The central premise of the alliance model is that humans habitually get into conflicts with one another. Having a supportive network of alliances is crucial to successfully navigating these problems and emerging on the “winning” side of direct interpersonal conflicts. Crucially, the likelihood of winning such conflicts depends not only on one’s own wit, agility, and physical formidability, but also on one’s ability to mobilize other individuals—friends—to support one in such conflicts.
The alliance-building model of friendship proposes that humans have evolved computational systems dedicated to cognitively representing different friends’ degree of loyalty to oneself, because those who are most loyal are most likely to provide support in future disputes. DeScioli and Kurzban (2012) insightfully note that “individuals frequently have relationships with both sides in a conflict, particu-
larly because human social networks are locally dense” (p. 216). This suggests that ancestral humans needed to be able to determine whom they would support in any possible pairwise within-group conflict—including one between two close friends.
As the authors suggest, one way to do this is to rank one’s allies, prioritizing certain friendships over others.
The most important aspect of this hypothesis is that an individual (let’s call him Tom) should count among his closest friends those who rank him as one of their closest friends. The logic is that those who consider Tom a very close friend are those who are most likely to be fiercely loyal to him and support him in future
disputes. This leads to the central prediction derived from the alliance-building hypothesis: other individuals’ ranking of Tom should be the strongest predictor of Tom’s ranking of these same individuals. By contrast, the reciprocal exchange hypothesis predicts that the friends who provide the largest benefits should be ranked highest.

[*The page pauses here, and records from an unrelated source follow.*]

W 3.138 0.015 9.49
W 6.326 0 9.547
W 12.693 0 9.548
W 15.882 0.014 9.491
W 4.72 2.743 9.534
W 14.3 2.743 9.536
W -3.148 5.477 9.531
W 0 5.486 9.483
W 3.148 5.476 9.53
W -1.582 8.235 9.532
W 1.581 8.235 9.532
W -6.337 10.984 9.545
W -3.169 10.983 9.547
W 0 10.983 9.545
W 3.168 10.983 9.547
W 6.336 10.984 9.545
W 9.51 10.983 9.539
W -7.926 13.736 9.5
W -4.762 13.731 9.534
W 4.761 13.731 9.535
W 7.925 13.735 9.501
W 9.51 0 9.563
W 7.913 2.74 9.568
W 11.107 2.74 9.568
W 6.328 5.486 9.562
W 9.51 5.485 9.572
W 12.691 5.486 9.563
W -4.746 8.231 9.553
W 4.745 8.231 9.553
W 7.921 8.233 9.561
W 11.098 8.233 9.562
W -1.587 13.729 9.552
W 1.587 13.73 9.552
S 3.034 1.838 11.041
S 15.985 1.837 11.043
S -8.011 15.631 10.996
S 8.011 15.629 10.997
S 6.298 1.826 11.113
S 9.509 1.827 11.127
S 12.72 1.826 11.114
S -1.513 4.516 11.062
S 1.513 4.515 11.061
S 4.72 4.562 11.105
S 7.913 4.571 11.129
S 11.106 4.571 11.129
S 14.299 4.562 11.107
S -3.149 7.302 11.102
S 0 7.298 11.076
S 3.148 7.301 11.101
S 6.327 7.319 11.121
S 9.509 7.323 11.126
S 12.692 7.319 11.121
S -4.752 10.068 11.111
S -1.583 10.06 11.103
S 1.583 10.06 11.103
S 4.751 10.068 11.11
S 7.925 10.077 11.11
S 11.094 10.077 11.11
S -6.358 12.835 11.091
S -3.182 12.818 11.106
S 0 12.811 11.112
S 3.181 12.818 11.107
S 6.357 12.834 11.092
S 9.51 12.839 11.073
S -4.802 15.573 11.083
S -1.599 15.558 11.116
S 1.598 15.558 11.116
S 4.801 15.573 11.084

A slab (S71VW35, charge -2, net moment 3 μB), relaxed in r2SCAN+rVV10:
107
Lattice="19.0199 0 0 -9.5099 16.4717 0 0 0 19" pbc="T T F"
S 3.215 1.829 7.892
S 15.804 1.83 7.894
S -1.601 4.606 7.894
S 1.599 4.605 7.894
S -7.905 15.531 7.895
S -4.739 15.548 7.949
S 4.738 15.549 7.95
S 7.904 15.533 7.896
S -0.002 1.778 8.026
S 6.355 1.83 7.964
S 9.51 1.83 7.982
S 12.664 1.831 7.965
S 4.764 4.581 7.964
S 7.928 4.578 7.982
S 11.09 4.578 7.983
S 14.253 4.582 7.964
S -3.175 7.33 7.964
S -0.001 7.326 7.957
S 3.175 7.33 7.963
S 6.342 7.325 7.981
S 9.509 7.323 7.987
S 12.677 7.325 7.981
S -4.753 10.065 7.978
S -1.584 10.068 7.972
S 1.584 10.068 7.972
S 4.753 10.066 7.978
S 7.923 10.067 7.979
S 11.097 10.067 7.979
S -6.328 12.8 7.956
S -3.162 12.805 7.971
S 0 12.809 7.977
S 3.162 12.806 7.971
S 6.328 12.801 7.956
S 9.51 12.809 7.958
S -1.578 15.552 7.973
S 1.578 15.553 7.973
W 1.636 2.763 9.41
W 17.383 2.765 9.412
V 9.51 16.369 9.375
W 3.168 0.016 9.475
W 15.852 0.019 9.476
W 4.752 2.736 9.51
W 7.923 2.744 9.541
W 11.095 2.744 9.541
W 14.266 2.738 9.511
W -3.159 5.491 9.51
W -0.001 5.465 9.485
W 3.157 5.491 9.509
W 6.338 5.492 9.537
W 9.509 5.491 9.547
W 12.68 5.492 9.538
W -4.752 8.235 9.539
W -1.585 8.234 9.526
W 1.585 8.234 9.525
W 4.75 8.236 9.539
W 7.922 8.241 9.545
W 11.096 8.241 9.546
W -6.336 10.986 9.536
W -3.166 10.98 9.538
W 0 10.978 9.537
W 3.166 10.981 9.538
W 6.336 10.987 9.536
W 9.51 10.99 9.532
W -7.912 13.739 9.498
W -4.753 13.724 9.522
W -1.584 13.724 9.537
W 1.584 13.725 9.537
W 4.753 13.725 9.522
W 7.912 13.741 9.498
W -3.168 16.468 9.525
W 0 16.468 9.54
W 3.168 16.47 9.525
S 3.109 1.829 11.044
S 15.909 1.83 11.046
S -1.561 4.515 11.044
S 1.559 4.514 11.044
S -7.983 15.628 11.002
S 7.982 15.628 11.003
S 6.323 1.825 11.09
S 9.509 1.827 11.103
S 12.696 1.827 11.09
S 4.736 4.566 11.076
S 7.918 4.574 11.105
S 11.1 4.574 11.105
S 14.282 4.567 11.078
S -3.158 7.306 11.09
S 0 7.287 11.067
S 3.158 7.305 11.09
S 6.333 7.321 11.103
S 9.509 7.326 11.108
S 12.685 7.321 11.104
S -4.752 10.068 11.101
S -1.583 10.057 11.098
S 1.582 10.057 11.097
S 4.752 10.069 11.1
S 7.925 10.081 11.1
S 11.094 10.08 11.1
S -6.348 12.832 11.086
S -3.175 12.815 11.096
S 0 12.809 11.099
S 3.174 12.815 11.095
S 6.348 12.833 11.085
S 9.509 12.847 11.065
S -4.781 15.568 11.065
S -1.592 15.556 11.098
S 1.592 15.556 11.098
S 4.78 15.569 11.065

A slab (S71VW35, charge -2, net moment 1 μB), relaxed in HSE06:
107
Lattice="18.9535 0 0 -9.4768 16.4142 0 0 0 19" pbc="T T F"
S 0 1.752 7.875
S 3.14 1.843 7.943
S 15.813 1.843 7.943
S -1.59 4.549 7.922
S 1.59 4.549 7.922
S -7.884 15.485 7.905
S 7.884 15.485 7.905
S 6.311 1.83 7.999
S 9.477 1.829 8.016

And still other non-evolutionary perspectives contend that the key predictors of friendship rankings will be proximity, similarity, and familiarity (e.g., see Berscheid et al. 1971; Byrne et al. 1968; Singh and Ho 2000).
In three different samples that measured a host of different variables, DeScioli and Kurzban (2009) found that, as predicted, Tom’s (perceived) rank in his friends’ lists was the strongest predictor of his own friend rankings. Interestingly, consistent but weaker effects were also found for benefits, similarity, and secret-sharing.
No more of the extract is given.